Friday, September 19, 2008
Part III; Art Thieves Exposed!
Finally, we come to the last installment on copyright violators; the naming names part.
My encounters with art thieves have been varied.
The first happened a few years after I designed a logo for my husband's business. Amazingly, an unrelated business just down the road adopted the graphic portion of the logo and used it in promotional materials and a magazine ad for their business. The business and the magazine got a Cease and Desist letter from our attorney. No more ads appeared.
One of my images appeared on charms being sold on ebay. I submitted a Vero form.
A visitor at a horse expo told me that she had found another artist down in Ohio who had copied one of my images. Unfortunately she couldn't remember the artist's name.

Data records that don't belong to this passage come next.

Crystal	Method	Specific mass [g/cm3]
glassy Si0.72Y0.2Al0.08O1.86	an ML model of a learned potential	2.81
amorphous Si77Ta23 oxynitride with 6% N	an ML model of a learned potential	3.39
glassy S0.62As0.2Sb0.18	an ML model of a learned potential	3.43
glassy Se0.47S0.2Si0.13Ge0.12Sb0.08	an ML model of a learned potential	3.43
glassy silicon strontium scandium titanium oxynitride (Si0.36Sr0.25Sc0.23Ti0.16O1.314N0.214)	an ML model of a learned potential	3.56
amorphous Sr65Si35 oxynitride with 24% N	an ML model of a learned potential	4.01
amorphous Se63Y37 oxynitride with 29% N	an ML model of a learned potential	4.50
glassy titanium silicon oxynitride (Ti0.59Si0.41O1.042N0.639)	an ML model of a learned potential	3.67
glassy Se0.38Sb0.32Ge0.3	an ML model of a learned potential	5.18
glassy Se0.74Ge0.19Sb0.07	an ML model of a learned potential	4.19
glassy strontium silicon aluminum oxynitride (Sr0.52Si0.33Al0.15O0.747N0.439)	an ML model of a learned potential	3.82
glassy La0.42Al0.27Si0.18Ta0.13O1.72	an ML model of a learned potential	5.21
glassy silicon tantalum scandium oxynitride (Si0.46Ta0.47Sc0.07O1.886N0.21)	an ML model of a learned potential	4.78
amorphous Si53Y24Mg23 oxide	an ML model of a learned potential	3.22
glassy Si0.73Y0.2La0.07O1.87	an ML model of a learned potential	3.09
glassy germanium magnesium oxynitride (Ge0.85Mg0.15O0.964N0.591)	an ML model of a learned potential	3.84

A needlepoint dealer had taken one of my images (and one from an artist friend of mine) and turned it into a needlepoint pattern and was selling it. We notified her web host and then her. She removed it and promised to destroy the pattern. Amazingly, on her needlepoint blog, she makes a big deal out of not taking images without permission, so it's obvious that she knew better but didn't think she'd be caught.
Just last month, we found a website that was offering clip art horse images that included one of my images and another artist's. Before I could notify him, he removed my image and a few others. Obviously HE knew which images he didn't have the rights to.
A couple of weeks ago, I stumbled onto this artist's website who had copied one of my drawings. Notice that he even admits to having copied drawings from websites! As a musician, he should know better.
And, finally, there have been several encounters with kids. In the two cases below, they were exposed by others who recognized my artwork or recognized that the child had not done all that artwork herself. I figure that this negative exposure on the internet is a lesson learned that these kids won't forget. And, hopefully, it will wise up other kids to not do the same. Take a look;
Lauren Shelley Dreamer
Lauren Shelley Little Inspector
Youtube video Dreamer
You may wonder how we artists ever find our own work that's been stolen, given the vastness of the internet. Well, for one thing, the equine art community watches out for each other. Most of us are familiar with each other's work and notify each other if we find an image somewhere that we don't think it should be. We also have a formal online group that acts as a watchdog for equine artists and photographers, The Equine Arts Protection League. Many thieves have been exposed through member efforts, especially on ebay. I've also found several just by checking my stats and looking at the search results. The image search results are really helpful in turning up copies of my artwork, such as the pencilweb one above.
So far as I know, the Chinese haven't yet deemed any of my artwork attractive enough to copy. I don't know whether to be insulted by that or grateful. Grateful is probably the best choice for now.